EXERCISE DIRECTIONS → From the listing below, pull out the lines that hold "formation".

EXTRACTED MATERIAL →
DFT results

Compound  Space group  System  Theory  Remark  Result
Al7P2As3N2  R3m  -  SevenNet-l3i5 (machine-learned potential)  without LO-TO splitting  highest phonon wavenumber at q = 0 (without LO–TO splitting) 633 1/cm
SrCaN12  F222  -  HSE06 hybrid DFT  -  mean atomic volume 14.3 Å3/atom
AgNa3Cl3Br  Pm-3m  -  PET-MAD-S 1.6 (machine-learned potential)  -  bulk modulus B 32 GPa
Ga3Rh2Ni  P4/mmm  with the lattice vectors of IrRh2Ga3  DFT (PBEsol)  -  D(E) averaged from about 0.2 eV below to about 0.2 eV above E_F 0.544 states/eV per atom; intraband plasma frequency ω_p (isotropic average) 4.779 eV; basal-plane Drude plasma energy ħω_p 4.887 eV; c-axis unscreened plasma energy 4.556 eV; mean ρ_0 × λ over crystal directions 11.20 10⁻¹⁶ Ω m²; ρλ figure of merit for basal-plane transport 11.38 10⁻¹⁶ Ω m²
ZnCu3  I4/mmm  -  r2SCAN+SOC  -  mean atomic volume 11.9 Å3/atom
AlGaScN3  I4mm  pressure: 8 GPa  PBEsol on HSE06 bands + spin-orbit coupling  -  300 K electron mobility averaged over x, y and z 298.0 cm² V⁻¹ s⁻¹; electron mobility perpendicular to the c axis at 300 K 446.1 cm² V⁻¹ s⁻¹; electron mobility along the c axis at 300 K 1.951 cm² V⁻¹ s⁻¹; 300 K hole mobility μ_p, avg. over crystal directions 215.4 cm² V⁻¹ s⁻¹; hole mobility within the (001) plane at 300 K 271.8 cm² V⁻¹ s⁻¹; c-axis hole mobility at 300 K 102.7 cm² V⁻¹ s⁻¹
K2NbAsO6  Fm-3m  -  mBJ  -  electron effective mass m* 0.35 mₑ
In3Al2P2Sb3  R3m  -  DFT-LDA  -  mean atomic volume 28.0 Å3/atom
AgNa2Cl3  Immm  -  PBE0  -  frequency of the lowest Γ-point optical mode (negative values denote imaginary frequencies) 58.42 1/cm
NbWS2Se2  P-6m2  -  HSE06+D3(BJ)  -  D(E) averaged from about 0.2 eV below to about 0.2 eV above E_F 0.333 states/eV per atom; arithmetic mean of the Voigt and Reuss shear moduli 45.47 GPa; Hill Young's modulus E_H 111.9 GPa; stiffness matrix element C11 216.3 GPa; stiffness matrix element C12 60.87 GPa; stiffness matrix element C13 12.84 GPa
Al5PtMg  P4/mmm  -  MACE-MPA-0 (machine-learned potential)  -  bulk modulus B 94 GPa
Sc2Se2O6ClF  Pm  -  DFT (PBEsol)  -  hole effective mass m_h* harmonically averaged over directions 3.230 mₑ; arithmetic mean of the Voigt and Reuss shear moduli 20.32 GPa; Hill Young's modulus E_H 52.69 GPa; highest zone-center phonon frequency of the computed cell 855.1 1/cm; ν (Hill average) 0.296; polycrystalline longitudinal sound velocity 4.594 km/s
Hf2Ge  I4/mcm  -  HISS  -  mean atomic volume 19.2 Å3/atom
MgCdO2  I-42d  -  r2SCAN meta-GGA  -  mean atomic volume 13.8 Å3/atom
H2AlCl5  P1  -  HSE06+D3  without LO-TO splitting  highest phonon wavenumber at q = 0 (without LO–TO splitting) 2880 1/cm
Pb2Hf  P4/nmm  -  DFT-LDA  -  D(E) averaged from about 0.2 eV below to about 0.2 eV above E_F 0.730 states/eV per atom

r²SCAN+D3(BJ)-ATM run on Bi1 La2 O2 P1 Pd2 (space group P4mm) finished: density of states within about 0.2 eV of the Fermi energy = 0.463 states/eV per atom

Simulation summary

The (001) surface of NaCu5V2S8 in P-42m was studied in DFT-r2SCAN (remark: may be polar), where its specific surface energy equals 0.33 J/m².
The (221) surface of TiTaRe2 in Fm-3m was studied in DFT-r2SCAN, where its specific surface energy equals 3.52 J/m².
A (011) slab of In$_{2}$GeTe$_{3}$ in Imm2, No. 44 was studied in DFT-r2SCAN, where its specific surface energy equals 0.21 J/m².
Within DFT-r2SCAN, the (17-1) surface of PtVB5As2P4O26 in P2 (remark: may be polar) is found to have a specific surface energy of 0.93 J/m².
formula & space group & theory & result & experimental value \\
\hline
Lu$_2$BaS$_4$ & Pnma & r2SCAN & V/N 24.6 A^3/atom & volume 24.44 Å³/atom (293 K, diffraction) \\
ThCo$_2$Nd$_2$SrO$_8$ & P4/mmm & HSE06 & theoretical density 7.30 g cm⁻³; energy above the lowest-energy combination of other phases 41 meV atom⁻¹ & - \\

Simulation summary

When rutile SnO2 in P42/mnm (+1.5% biaxial strain in the (001) plane, other dimensions held) is calculated with PBEsol, the hole mass (harmonic mean over directions) is 1.501 m_e. When tetragonal SnF2 (uniaxial strain ε = +4.5% along [001]) is calculated with PBEsol, the hole mass (harmonic mean over directions) is 1.711 m_e, the energy relative to the unstrained cell is 2.179 meV/atom and the uniaxial stress, positive in tension is 1.126 GPa. We ran r2SCAN on Cu2InGaO4 in P-3m1 (remark: doubtful) and found that its hole mass (harmonic mean over directions) is 3.140 m_e. We ran GFN1-xTB (tight binding) on AlB3N4 in Imm2 (remark: doubtful: it relaxed to a cell whose proportions differ from the given one's by over 8%) and found that its hole mass (harmonic mean over directions) is 1.358 m_e. We ran PW91 on Sr2TiSnO6 in Pmm2 (at a pressure of 5 GPa) (remark: doubtful) and found that its hole mass (harmonic mean over directions) is 1.091 m_e. We ran PBE+D3(BJ) on InTaCl8 in P2 (remark: doubtful) and found that its hole mass (harmonic mean over directions) is 3.605 m_e. We ran revPBE on Al2GeSiO7 in Cm (remark: doubtful) and found that its hole mass (harmonic mean over directions) is 1.905 m_e. When ordered InSe0.5S0.5 in P6_3mc is calculated with PBEsol+D3, the hole mass (harmonic mean over directions) is 0.159 m_e, the shear modulus (Hill average) is 18.06 GPa, the Young's modulus (Hill average) is 46.60 GPa, the elastic constant C11 is 71.72 GPa and the elastic constant C12 is 26.78 GPa. We ran PBEsol on ordered Ta1.5Nb0.5O5 in Pmm2 and found that its hole mass (harmonic mean over directions) is 1.795 m_e. When Mg4As2O9 in P-3 (at a pressure of 8 GPa) is calculated with r2SCAN (remark: doubtful), the hole mass (harmonic mean over directions) is 2.346 m_e. We ran vdW-DF-cx on spinel Y2CdS4 (+1% isotropic strain within the (001) plane) and found that its hole mass (harmonic mean over directions) is 0.581 m_e. We ran r2SCAN on LaYHf2O7 in Imma (+1% isotropic strain within the (100) plane) and found that its hole mass (harmonic mean over directions) is 0.759 m_e.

Calculated properties

Hg3ZnSeTe3 (space group Cm) was studied in DFT (r2SCAN), where its density equals 7.294 g/cm³, its mean distance to the nearest neighbour equals 2.668 Å, its lattice constant a equals 14.92 Å, its lattice constant b equals 4.497 Å, its lattice constant c equals 7.773 Å and its β of the conventional cell equals 99.79 °.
Simulation summary

- Cu₂SrGe₂ (P4/nmm): r²SCAN hyperbolic bandwidth 0.00 eV, mean ε2 over 800–2500 nm (interband only, no Drude term) 25
- Al₃CuPd (Cmc2₁): r²SCAN hyperbolic bandwidth 0.00 eV, mean ε2 over 800–2500 nm (interband only, no Drude term) 53
- Pt₃NiSr₂Ge₄ (P-4m2): r²SCAN hyperbolic bandwidth 0.00 eV, mean ε2 over 800–2500 nm (interband only, no Drude term) 38
- Mo₂Nb₃Ti₂ (C2/m): r²SCAN hyperbolic bandwidth 0.00 eV, mean ε2 over 800–2500 nm (interband only, no Drude term) 61
- GaPd₄Sc₂Y (R-3m): r²SCAN hyperbolic bandwidth 0.00 eV, mean ε2 over 800–2500 nm (interband only, no Drude term) 41
- Pt₃As₂ (C2/c): r²SCAN hyperbolic bandwidth 0.00 eV, mean ε2 over 800–2500 nm (interband only, no Drude term) 52
- Ga₆InZn₆ (Immm): r²SCAN hyperbolic bandwidth 0.00 eV, mean ε2 over 800–2500 nm (interband only, no Drude term) 119
- Tl₄BaLi (Cmcm): r²SCAN hyperbolic bandwidth 0.00 eV, mean ε2 over 800–2500 nm (interband only, no Drude term) 54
Simulation summary

## amorphous In-Ga-Zn oxide (In:Ga:Zn = 1:1:2), O atom (bonded to 2 In, 1 Ga and 1 Zn at 1.85 to 2.47 Å), defect-free, quenched sample 3
LAK on r2SCAN geometries results
remark: such values missed their lab check; a learned potential made the glass
NQCC C_Q for ¹⁷O: 1.11 MHz

## tetragonal (P42/nmc) HfO2 with Ti on 6.25% of the cation sites, clamped to the polar phase's (111) plane at -3% biaxial strain, in its own lowest orientation, one quasi-random Hf30Ti2O64 cell
r2SCAN results
remark: not checked against measurements; the tetragonal cell is distorted, and is tetragonal only on average
shortest cell edge in the pseudocubic setting: 5.074 angstrom
intermediate edge length of the pseudocubic cell: 5.090 angstrom
longest pseudocubic axis: 5.329 angstrom

## Sb_1 on Cu(111)
r2SCAN+rVV10 results
nearest Cu neighbor distance at the minimum-energy binding site: 2.51 angstrom
Δz from the clean surface's topmost atom, at the most stable binding site: 2.00 angstrom
Bader charge q in the most favorable site: 0.07 e
Hirshfeld spin moment (absolute value) of the adsorbed atom at its global-minimum adsorption site: 0.00 Bohr magnetons
ΔE_hcp-fcc: 0.025 eV

## CH3-functionalized Si(111) surface with one group bonded to each top-layer Si, band of the symmetric C-H stretch of CH3 bonded to Si (9 modes per cell), 1.2 nm² surface cell
rev-vdW-DF2 results
intensity-weighted band centre (harmonic): 2946 cm⁻¹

compound  space group  system  theory  remark  net spin magnetization integrated over the cell [Bohr magnetons]  largest atomic spin magnetic moment [Bohr magnetons]
rhombohedral Al4PAsSb2  R3m, no. 160  neutral Sb-site vacancy (site 1 of 2), 32-atom cell  PBEsol  doubtful: the moment doesn't fit the electron count, so bands are partly filled on this k-mesh  0.557  0.033
KMo2O2Cl7  C2/c  S substituting for Cl (site 4 of 4), 1 in 14  WC  -  3  0.797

First-principles data

WVC2 (No. 25) by r2SCAN => mean atomic volume 9.9 Å^3/atom
TlMn2AgO4 (No. 194) by PBE+U => E_f -1.42 eV atom⁻¹
Fe3Co (Pm-3m) by AM05 => net magnetization 2.35 μ_B/atom [lab value: Fe0.75Co0.25 (alloy, Im-3m): saturation moment per atom 2.45 μB (magnetization)]
MnPb4S2Te3 (No. 12), +3% biaxial strain in (001), no Poisson relaxation by PBEsol => calculated band gap Eg 0.27 eV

At the PET-OMat-S (machine-learned potential) level, LaSc2In3 (space group P4/mmm) (on the lattice of LaY2In3) (remark: without LO-TO splitting) shows a top zone-centre optical mode of 156 cm^-1.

Formula & Symmetry & System & experiment & Method & Remark & Result \\
\hline
chalcopyrite BeGeAs2 & - & - & - & HSE06 & - & lattice thermal conductivity along the a axis at 300 K from the Boltzmann transport equation with HSE06 50.98 W m⁻¹ K⁻¹; lattice contribution to the thermal conductivity along b at 300 K (Boltzmann transport, HSE06 hybrid functional) 50.98 W m⁻¹ K⁻¹; lattice thermal conductivity along the c axis at 300 K (BTE, HSE06) 49.99 W m⁻¹ K⁻¹; phonon mean free path at 50% cumulative lattice thermal conductivity at 300 K (BTE, HSE06) 513.6 nm; average isotopically pure lattice thermal conductivity at 300 K (BTE, HSE06) 53.54 W m⁻¹ K⁻¹; relative weight of the four-phonon channel in the scattering of phonons that carry heat, from HSE06-based Boltzmann transport at 300 K 6.0 % \\
ErBiCl6 & C2, No. 5 & (001)-oriented surface & - & r2SCAN+rVV10 & 4f levels left out & valence band maximum below the vacuum level 8.01 eV \\
alpha-Li2O & - & - & refractive index = 1.644 (cubic, at 589 nm, 298 K) & HSE06, on the structure from r2SCAN+rVV10, of the electrons alone, at long wavelengths & - & Δn (HSE06) 0.000; refractive index n (HSE06) 1.640 \\
Sc5GeTe5 & C2/m & - & - & r²SCAN & - & modulus of rigidity 39 GPa; Young's modulus 95 GPa \\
Simulation summary

orthorhombic YbZn₂ (No. 74); r2SCAN meta-GGA; cell volume per atom 19.6 A^3/atom [experiment: volume 21.13 Å³/atom (diffraction)]
3R-Ta₂CS₂ (No. 166); r2SCAN meta-GGA; width of the energy window where the principal components of Re ε differ in sign 0.00 eV; C* (CIE L*C*h) 7; L* 69; a* (redness/greenness) -5; CIE 1976 colour parameter b* 5; minimum plasma frequency over polarization directions 1.87 eV
cubic WH₂ (No. 225); r2SCAN meta-GGA; formation energy per atom 0.35 eV/atom
cubic antiperovskite Mn₃AgN; r2SCAN meta-GGA; mass density 7.31 g/cm3; cohesive energy 3.79 eV/atom; density of states at the Fermi energy 0.249 per eV per atom
orthorhombic SrMg₂Se₃ (No. 36); r2SCAN meta-GGA; static ε_r 7.8
Mn2SbTe (P-6m2); r2SCAN meta-GGA; formation energy per atom -0.31 eV/atom
monoclinic InSb₂Se₄Br (No. 12); r²SCAN+rVV10; magnetic moment per atom 0.00 μ_B/atom
SrMgF4 (Cmcm); r2SCAN meta-GGA; formation energy per atom -3.98 eV/atom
Computed values

## adsorbed Ru(CO)4 on Ru(0001) with preadsorbed O at 7.9 atoms/nm², surface cell area 1.02 nm²
rev-vdW-DF2 results
remark: this method missed its lab check on clean surfaces; an adsorbed state may be short-lived; it may split as it lands
ΔE_ads relative to the clean surface (positive = weaker adsorption): 1.44 eV

## MoCl4 adsorbed on Mo(110) already carrying 7.1 CH3 adsorbates per square nanometre, surface cell area 1.12 nm²
rev-vdW-DF2 results
remark: this method missed its lab check on clean surfaces; an adsorbed state may be short-lived; it may split as it lands
ΔE_ads relative to the clean surface (positive = weaker adsorption): 3.43 eV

Task: estimate the r2SCAN result for V₂Zn (Fmmm).
Answer: quadrupole coupling size (Zn) 15.5 MHz and highest NQR line (Zn) 4.27 MHz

{"compound": "AuPd₄", "space_group": "No. 71", "method": "r²SCAN", "volume [Å³/atom]": 15.5}
{"compound": "Mo₂TaTi₂", "space_group": "No. 139", "method": "r²SCAN", "volume [Å³/atom]": 16.6}
{"compound": "NbPSe", "space_group": "No. 71", "method": "r²SCAN", "volume [Å³/atom]": 17.6, "experimental value": "volume = 17.15 Å³/atom (diffraction)"}
{"compound": "1T-Nb₂CS₂", "method": "vdW-DF-cx", "volume [Å³/atom]": 15.7, "experimental value": "volume = 15.82 Å³/atom (diffraction)"}
{"compound": "Sn₈ZnCd₇Cu₁₆S₃₂", "space_group": "No. 121", "method": "r2SCANh", "volume [Å³/atom]": 21.0}
{"compound": "CsGeVS₅", "space_group": "No. 2", "method": "r²SCAN", "volume [Å³/atom]": 27.2}
{"compound": "ScHf3Si4", "space_group": "Pmm2", "method": "r²SCAN", "volume [Å³/atom]": 17.1}
{"compound": "Co₅HgSr₁₂Si₁₂O₄₂", "space_group": "No. 1", "method": "r2SCANh", "volume [Å³/atom]": 14.0}
{"compound": "Ag₁₅Ti", "space_group": "No. 123", "method": "r²SCAN", "volume [Å³/atom]": 17.3}
{"compound": "Ir₃MnEr₂", "space_group": "No. 194", "method": "r²SCAN", "volume [Å³/atom]": 17.4}
{"compound": "HT-PtTiGe", "space_group": "No. 62", "method": "r²SCAN", "volume [Å³/atom]": 15.6}
{"compound": "TcLi₂F₆", "space_group": "No. 136", "method": "r2SCAN+rVV10", "volume [Å³/atom]": 10.7}
{"compound": "InIrLu₂", "space_group": "No. 123", "method": "r²SCAN", "volume [Å³/atom]": 21.9}
{"compound": "BeRbPO₄", "space_group": "No. 33", "method": "HSE", "volume [Å³/atom]": 13.4}
{"compound": "Ir₂Mn", "space_group": "No. 139", "method": "r²SCAN", "volume [Å³/atom]": 13.8}
{"compound": "AgZn2AlSe4", "space_group": "I-42m", "method": "r²SCAN", "volume [Å³/atom]": 23.6}
{"compound": "NbZrCF", "space_group": "No. 160", "method": "r²SCAN", "volume [Å³/atom]": 16.7}
{"compound": "Fe₂Mg₂Ge₂N", "space_group": "No. 12", "method": "r²SCAN", "volume [Å³/atom]": 14.6}
{"compound": "Hg7In32WSe24", "space_group": "P1", "method": "r2SCAN+rVV10", "volume [Å³/atom]": 28.2}
{"compound": "Ti₅Mg₄AgO₁₆", "space_group": "No. 1", "method": "r²SCAN", "volume [Å³/atom]": 11.1}
{"compound": "Gd3Mo6SbO24", "space_group": "P1", "method": "r²SCAN", "volume [Å³/atom]": 14.0}
{"compound": "Al₂CS", "space_group": "No. 115", "method": "r2SCAN+rVV10", "volume [Å³/atom]": 15.1}
{"compound": "SnBe₈Si₇As₄P₁₂", "space_group": "No. 1", "method": "HSE", "volume [Å³/atom]": 17.5}
{"compound": "Hg4CdSe5", "space_group": "I-4m2", "method": "HSE06+D3", "volume [Å³/atom]": 28.1}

Zn4Al13O22(NO2)2F (space group P-1) (element: N) was studied in BSE on r2SCAN, where its BSE depth of the lowest-energy N K-edge XAS peak below the CBM equals 6.4 eV and its N K-edge XLD equals 22.61 Mb.

Within BSE on r2SCAN, (NH4)2SiF6 (ammonium fluosilicate) (space group I4/m) (element: N) is found to have a BSE depth of the lowest-energy N K-edge XAS peak below the CBM of 2.4 eV and a N K-edge XLD of 2.65 Mb.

- Ta$_{6}$NiPt$_{3}$ (Amm2), -1.5% isotropic strain within the (100) plane: r2SCAN meta-GGA density of states N(E) averaged over approximately E$_{F}$ ± 0.2 eV 0.732 states/eV per atom, strain-induced change in total energy 9.496 meV/atom, mean in-plane stress σ$_{∥}$ (positive = tensile) -6.583 GPa
- SnSSe (I212121), on the lattice of GeSSe: DFT-LDA (remark: doubtful: it relaxed to a cell whose proportions differ from the given one's by over 8%) calculated band gap 0.9 eV [lab value: SnSSe (alloy, P-3m1): band gap 1.59 eV (nanostructure, diffuse reflectance)]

ANSWER BOX →
cubic WH₂ (No. 225); r2SCAN meta-GGA; formation energy per atom 0.35 eV/atom
Mn2SbTe (P-6m2); r2SCAN meta-GGA; formation energy per atom -0.31 eV/atom
SrMgF4 (Cmcm); r2SCAN meta-GGA; formation energy per atom -3.98 eV/atom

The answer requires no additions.